Kingfisher is considering expansion into Brazil and India as the owner of the B&Q DIY stores plans a strategy for growth after cost cuts helped boost first-half profit.

Ian Cheshire, the chief executive, said there was "a long list of theoretical options" for international expansion, adding: "Situations like Brazil or India we have to think about."

Eastern European markets are another option but opening in the US is not on the cards.

"During the next six months we will work on what the growth story is going to be," Mr Cheshire said.

Kingfisher's pre-tax profit in the six months to the end of July increased 22pc to £351m despite flat sales across the group. Total revenue was held back by falling sales in the UK and Ireland despite strong demand for plastic grass and bird nesting houses.

The company's push to buy products straight from manufacturers instead of through wholesalers helped cut costs and boost margins, which widened by 140 basis points in the UK.

Mr Cheshire said margins were also lifted by scrapping discount weekends, which were bringing in fewer customers.

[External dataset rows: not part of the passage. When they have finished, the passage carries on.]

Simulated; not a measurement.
{"formula": "DyMnSi", "space_group": "Pnma", "property": "orbital make-up of the electronic states", "method": {"name": "r²SCAN, with Löwdin's projections of the states", "program": "our DFT code", "known_error": "In our tests on 61 crystals, our DFT code and VASP agreed within 0.05 eV on a centre and 1 point on a share nine times in ten, but another choice of orbitals often changes a share by 10 to 60% of itself, and typically moves a centre by 0.1 eV, or by 0.3 for an early metal's d and 0.7 for a metal's p."}, "notes": ["Our DFT code projects the states on free atoms' orbitals, made orthogonal by Löwdin's method, and our own script averages over energy, so counts and shares are approximate.", "A shell's centre is the mean energy of the middle 80% of its filled states, over all its element's atoms, and its marks are the means around their 10% and 90% points. Its count includes its share of the bonds, so a formally empty shell has one too.", "Energies are from the Fermi level, and states are counted down to −12 eV, or −17 for Dy 5d and Si 3p. A shell may have gaps between its marks, so its centre is a mean and needn't be a level. Weight in a distant band can pull a mark far out, and the centre too.", "Densities of states are of both spins, and are converged to about 5%, except beside narrow peaks and in dips. Those at the Fermi level are averaged over about 0.1 eV, so beside a steep edge they take in its tail.", "The rest of the states lies in shells that aren't named, such as most elements' outer s, or in no orbital, as between the atoms. Most metals' empty p shells aren't projected on, so their neighbours' counts and shares take in part of that weight.", "The d shell of Dy is wide enough to take in part of the neighbours' states, so its weight in the filled states and at the Fermi level can be too high.", "The remaining notes are on the crystal's structure and ground state.", "Dy is calculated as trivalent, with its 4f electrons held in the core, so their moment and levels are left out. Its PAW file is pslibrary's, regenerated with an added f projector that was set by agreement with VASP.", "A non-collinear magnetic order, of which none was calculated, may be lower.", "r²SCAN can give a metal moments that are too large, or that the real one lacks, and can choose the wrong order.", "r²SCAN's large moments on Mn made several metals' volumes over 5% too large in our tests."], "caution": "The crystal's structure or ground state is in some doubt; see the notes after the results.", "structure": {"cell": {"a": 6.964, "b": 4.121, "c": 7.931}, "sites": [["Dy", "4c", 0.0171, 0.25, 0.1844], ["Mn", "4c", 0.1456, 0.25, 0.5626], ["Si", "4c", 0.2796, 0.25, 0.8865]], "relaxed_in": "r²SCAN", "starting_structure": "a calculated one from the Materials Project"}, "values": {"filled_shells": {"Dy 5d": {"electrons_per_atom": 2.3, "centre_eV": -2.31, "lower_mark_eV": -6.7, "upper_mark_eV": -0.2}, "Mn 3d": {"electrons_per_atom": 5.6, "centre_eV": -3.04, "lower_mark_eV": -4.2, "upper_mark_eV": -1.1}, "Si 3p": {"electrons_per_atom": 3.4, "centre_eV": -2.7, "lower_mark_eV": -4.7, "upper_mark_eV": -1.1}}, "states_at_the_fermi_level_per_eV_per_atom": 0.73, "mean_states_per_eV_per_atom_in_ranges_from_the_fermi_level": {"−1.5 to 0 eV": 0.58, "−0.3 to 0 eV": 0.7, "0 to 0.3 eV": 0.62, "0 to 1.5 eV": 0.71}, "shares_at_the_fermi_level_percent": {"Dy 5d": 46, "Mn 3d": 36, "Si 3p": 7, "the rest": 12}, "states_at_the_fermi_level_per_eV_per_atom_of_its_element": {"Dy 5d": 1.0, "Mn 3d": 0.77, "Si 3p": 0.15}}, "ground_state": {"method": "r²SCAN", "program": "our DFT code", "energy_above_hull_meV_per_atom": 0, "magnetic_order_without_4f_moments": "antiferromagnetic"}, "notes_on_the_results": {"notes": ["Within 1.5 eV of the Fermi level the density of states, per eV and atom and averaged over about 0.1 eV, is highest (1.18) at +1.00 eV. Within 1.5 eV of the Fermi level it is lowest (0.33) at −0.65 eV.", "The remaining notes are on the crystal's structure and ground state.", "Learned potentials relaxed some other structures of this formula and put them higher, and DFT didn't calculate them, so one may still be lower."]}, "run_times": {"this_property": ["Our DFT code, r²SCAN single point with density of states (12 atoms, 225 k-points, 1,440-point k-mesh for the density of states, spin-polarised): 2.1 min on 16 vCPUs (AMD EPYC)."]}}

0.35 and 1.76 for predicting no change", "least_change_taken_as_resolved": "0.95 eV"}, "conduction offset": {"bar": "missed, with a mean error in a change of 0.70 eV, against a bar of 0.35 and 1.42 for predicting no change", "least_change_taken_as_resolved": "0.95 eV"}}}, "warnings": ["Only those faces of CaNb₂O₆ that have small cells were tried, so it may have one of lower energy.", "AlGaAs₂ is a small ordered cell, which stands for a crystal whose mixed atoms are usually disordered. Its gap and band edges may differ from a random one's by a few tenths of an eV.", "Nothing tests how far the two crystals would react in time, or whether this interface could be grown. Other faces, endings or oxygen contents can give very different values."], "caution": "Some of these results are doubtful; see the notes after them.", "substrate": {"formula": "CaNb2O6", "space_group": "Pbcn", "lattice_lengths_A": [14.981, 5.737, 5.206], "face": "(100)", "cells_in_the_ending": 1, "outer_planes_before_relaxing": "Ca, O₄ at 1.4 Å, Nb₂ at 2.5 Å (the cut goes through a plane of Ca₂, and leaves it partly filled, with Ca)", "on_the_relaxed_bare_face": "each element's outermost atom lies at a depth of 0.0 Å for Ca, 0.8 Å for O and 2.0 Å for Nb", "hse06_gap_eV": 5.28, "r2scan_rvv10_gap_without_spin_orbit_coupling_eV": 4.18, "spin_orbit_coupling_included": true, "bare_ionisation_energy_eV": 4.62, "bare_electron_affinity_eV": -0.66}, "film": {"formula": "AlGaAs2", "space_group": "P-4m2", "lattice_lengths_A": [3.996, 3.996, 5.672], "face": "(112)", "cells_in_the_ending": 1, "outer_planes_before_relaxing": "AlGaAs₂, AlGaAs₂ at 2.0 Å", "on_the_relaxed_bare_face": "each element's outermost atom lies at a depth of 0.0 Å for As, 0.7 Å for Al and 0.7 Å for Ga", "note": "The lattice lengths are the unstrained crystal's, and the bare levels the strained film's.", "hse06_gap_eV": 1.75, "r2scan_rvv10_gap_without_spin_orbit_coupling_eV": 1.46, "spin_orbit_coupling_included": true, "bare_ionisation_energy_eV": 5.44, "bare_electron_affinity_eV": 3.69}, "fit": "2 cells of AlGaAs₂(112) on 3 of CaNb₂O₆(100), with [1-10] along [010], in 89.6 Å² and 250 atoms; the film is strained by +1.5% and −2.5% in the plane and +0.0% along its normal", "values": {"valence_offset_eV": 1.78, "conduction_offset_eV": -1.75, "work_of_separation_J_per_m2": 0.64, "shortest_distance_across_A": 1.78, "interface_dipole_eV": 2.6, "alignment": "straddling (type I), with the lower conduction edge in AlGaAs₂ and the higher valence edge in AlGaAs₂"}, "standard_errors": {}, "definitions": {"valence_offset_eV": "The film's valence edge less the substrate's.", "conduction_offset_eV": "The film's conduction edge less the substrate's.", "work_of_separation_J_per_m2": "The energy to part the interface into two relaxed slabs, with the film still strained.", "shortest_distance_across_A": "The shortest distance between an atom of the substrate and one of the film.", "interface_dipole_eV": "How far joining raises the film's levels against the substrate's, from where a common vacuum level puts them."}, "search": ["the learned potential PET-MAD, with D3's dispersion, relaxed 32 placings, and has a work of separation of 0.67 J/m² for this one", "CaNb₂O₆ ends, before relaxing and in one cell 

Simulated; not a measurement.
{"material": "amorphous Hf₆₁Zr₃₂Y₇ oxide", "nominal_atomic_percent": {"Hf": 20.57, "O": 66.27, "Y": 2.36, "Zr": 10.79}, "how_its_cells_were_made": "The learned potential PET-MAD-S 1.6 cooled 6 melts of about 100 atoms (starting temperature 4400 to 4500 K) at 96 to 290 K/ps, with its pressure corrected to DFT's, to 45% of their starting temperature, and then to 300 K in a few ps. VASP, in r²SCAN+rVV10 without spin, then relaxed each glass's atoms and volume at 0 K. Springs kept the hot anions from pairing. So fast a quench leaves more disorder than a real glass has, and the composition may really crystallise or unmix.", "cell": "Number 4 of 6. One cell's values scatter about the glass's.", "atoms_in_the_cell": {"Hf": 20, "O": 66, "Y": 4, "Zr": 10}, "structure": {"method": "A learned potential's quench, last relaxed in r²SCAN+rVV10 by our DFT code.", "cubic_cell_side_angstrom": 10.777, "positions_angstrom": {"Hf": [[6.26, 10.45, 1.71], [2.17, 3.24, 5.87], [3.17, 1.16, 10.47], [0.71, 3.18, 0.77], [7.44, 2.66, 3.73], [6.06, 6.76, 9.89], [8.71, 6.65, 8.24], [9.49, 0.73, 2.06], [2.72, 6.18, 3.56], [7.52, 1.18, 7.28], [3.88, 3.12, 2.67], [7.52, 5.61, 5.12], [8.65, 4.88, 0.19], [0.38, 6.66, 5.79], [0.62, 4.7, 8.5], [10.36, 1.48, 8.91], [10.03, 2.4, 5.7], [3.78, 4.58, 10.76], [3.61, 8.37, 0.53], [4.78, 1.01, 4.84]], "O": [[8.75, 0.1, 8.56], [7.82, 7.24, 6.54], [2.46, 6.58, 5.63], [0.47, 4.17, 4.99], [10.29, 3.49, 9.85], [3.93, 2.33, 6.23], [7.42, 5.42, 9.11], [9.65, 8.46, 8.28], [7.48, 1.42, 2.08], [2.65, 8.79, 7.68], [9.35, 0.47, 6.09], [2.58, 4.58, 7.42], [4.71, 8.31, 9.5], [6.88, 4.62, 3.3], [5.66, 10.37, 3.67], [4.6, 6.46, 0.5], [7.02, 7.08, 3.68], [5.34, 3.73, 1.02], [7.53, 8.07, 9.53], [9.73, 6.4, 1.71], [0.02, 8.62, 5.93], [9.73, 0.72, 0.02], [10.6, 9.99, 2.8], [0.76, 6.7, 3.76], [4.53, 5.54, 8.93], [2.32, 7.41, 1.8], [1.13, 4.87, 2.02], [5.46, 2.46, 3.55], [5.4, 8.69, 1.41], [10.59, 8.57, 10.71], [4.12, 10.31, 6.04], [1.14, 1.51, 5.41], [9.34, 1.78, 3.83], [7.77, 3.2, 10.63], [9.59, 3.75, 1.71], [4.89, 7.72, 6.82], [6.72, 9.99, 7.03], [3.81, 5.1, 2.19], [9.41, 6.36, 4.59], [8.11, 9.2, 4.66], [10.06, 5.98, 9.82], [6.87, 0.08, 10.5], [6.75, 1.68, 5.47], [2.67, 10.21, 0.89], [4.22, 2.88, 9.68], [2.76, 2.92, 1.0], [4.49, 7.11, 3.69], [7.14, 6.14, 0.79], [8.26, 9.67, 1.59], [2.15, 7.62, 10.05], [9.96, 5.45, 7.15], [3.9, 0.19, 8.97], [6.12, 4.86, 6.22], [9.0, 2.5, 7.5], [3.17, 1.34, 3.53], [2.23, 9.54, 4.14], [4.83, 1.05, 1.03], [0.65, 2.9, 7.47], [1.73, 4.94, 10.31], [0.69, 10.62, 8.24], [8.67, 3.88, 4.92], [0.61, 1.62, 2.04], [1.33, 1.78, 10.05], [1.13, 6.75, 7.86], [6.29, 2.13, 8.45], [3.02, 4.15, 4.26]], "Y": [[1.78, 10.23, 6.11], [4.99, 3.71, 7.61], [5.85, 8.54, 4.9], [9.23, 8.19, 3.12]], "Zr": [[5.77, 6.07, 2.34], [8.64, 9.68, 10.21], [8.86, 9.37, 6.44], [10.29, 4.96, 3.29], [0.84, 8.68, 8.85], [3.26, 6.76, 7.53], [4.79, 9.57, 7.86], [0.75, 6.71, 0.64], [1.78, 10.71, 2.73], [6.2, 2.14, 10.55]]}}, "density": {"method": "The volume that VASP's r²SCAN+rVV10 gave after the learned potential's quench.", "known_error": "It was 4% from the measured density (root mean square) in 45 oxide glasses and dense films.", "g_per_cm3": 7.82}, "thermal_conductivity": {"method": "Calculated by the harmonic theory of Allen and Feldman, in r²SCAN+rVV10 without spin, by our plane-wave PAW DFT code. That relaxed the cell's atoms again at its volume, to 0.003 eV/Å, and found its force constants by perturbation theory, at 500 eV and Γ. They were interpolated to 4×4×4 wavevectors, with the long-ranged forces of the Born charges. A mode's diffusivity sums its couplings to the others by the heat flux, and we gave that sum's delta function a Gaussian's standard deviation of 1.1 meV, which is four spacings of the lower half of the modes. The modes have Bose–Einstein statistics, and the structure is frozen at every temperature. Anharmonicity, the long free paths of sound waves, any electrons' heat and a film's interfaces are left out.", "known_error": "It usually reads low, and it failed its check on films. For about 55 bulk oxide glasses at room temperature, it gave a median 0.8 of the measured value, and 0.65 to 1.1 for eight in ten. About a quarter of those were measured as diffusivities, which we multiplied by our own heat capacities. For 19 oxide and nitride films the median was 0.8 too, but that range was 0.5 to 1.6, and it predicted the changes between one laboratory's films no better than assuming none. In–Zn and In–Ga–Zn oxides read 0.45 to 0.75, and no oxide of Hf or Zr could be checked. Other temperatures are nearly unchecked, and the cold values can be much lower still, as Si₃N₄'s was at 100 K.", "at_300_k_w_per_m_k": 0.908, "along_x_y_and_z_at_300_k_w_per_m_k": [0.935, 0.86, 0.927], "by_temperature_w_per_m_k": {"100 K": 0.448, "150 K": 0.622, "200 K": 0.751, "250 K": 0.843, "300 K": 0.908, "400 K": 0.988, "500 K": 1.03, "600 K": 1.06}}, "dielectric_response": {"method": "Perturbation theory in r²SCAN+rVV10 by our DFT code, on a shifted 2×2×2 mesh, with the ions' part from the harmonic modes at Γ. One soft mode can dominate that part in a cell.", "known_error": "These weren't themselves checked against measurements. In 356 oxide cells both constants were a median 2% above those of a method in VASP, whose static constant erred by about 25% against measured oxides. That one was 1.6 to 1.8 times too high for five of nine films with much La or Zr, and only 0.4 to 0.6 of the four highest measured constants, those of Nb₂O₅, SrTa₂O₆, LaLuO₃ and a bismuth borate.", "electronic_dielectric_constant": 4.46, "static_dielectric_constant": 21.7, "mean_born_charges_e": {"Hf": 4.98, "O": -2.53, "Y": 4.08, "Zr": 5.1}}, "notes_on_the_results": {"remarks": ["1 of the 6 melts showed Bragg peaks at first, and ended amorphous only when cooled again, faster."]}, "run_times": ["r²SCAN+rVV10 relaxation, perturbation theory with a field and Allen–Feldman sums in our DFT code (100 atoms): 708 s on 16 vCPUs (AMD EPYC)."]}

Mr Cheshire took over two years ago and set out to unify Kingfisher's fragmented businesses to improve efficiency and centralise buying. Among his directives was stopping Kingfisher's two French businesses, Castorama and Brico Depot, opening stores next to each other and indulging in cut-throat competition.

Having spent the first half of his three-year plan on efficiency measures, Mr Cheshire is now targeting top-line growth through product innovations and new in-store formats.

Kingfisher unveiled 10 own brands – whittled down from 150 – that will be used throughout its businesses. They include Cooke & Lewis for kitchens, bath and bedding and Blooma for outdoor leisure.

In the UK, the company has launched its own lighting range and is expanding in "eco" products such as sheep's wool loft insulation and carpet underlay made from recycled clothes.

In France, customers have taken to a toilet with a built-in washbasin, which now makes up 10pc of Castorama lavatory sales.

The French business performed better than the UK in the first half, increasing sales by 3pc. In China, losses halved to £12m from the same period last year but Mr Cheshire said it was still too early to say whether he definitely wanted to keep the business.

Kingfisher turned around its debt from £740m to a cash position of £19m. Kevin O'Byrne, finance director, said: "I don't think you can find on record a time when Kingfisher had net cash previously."

The interim dividend was held at 1.925p, payable on november 12, and the full-year payout will rise in line with earnings.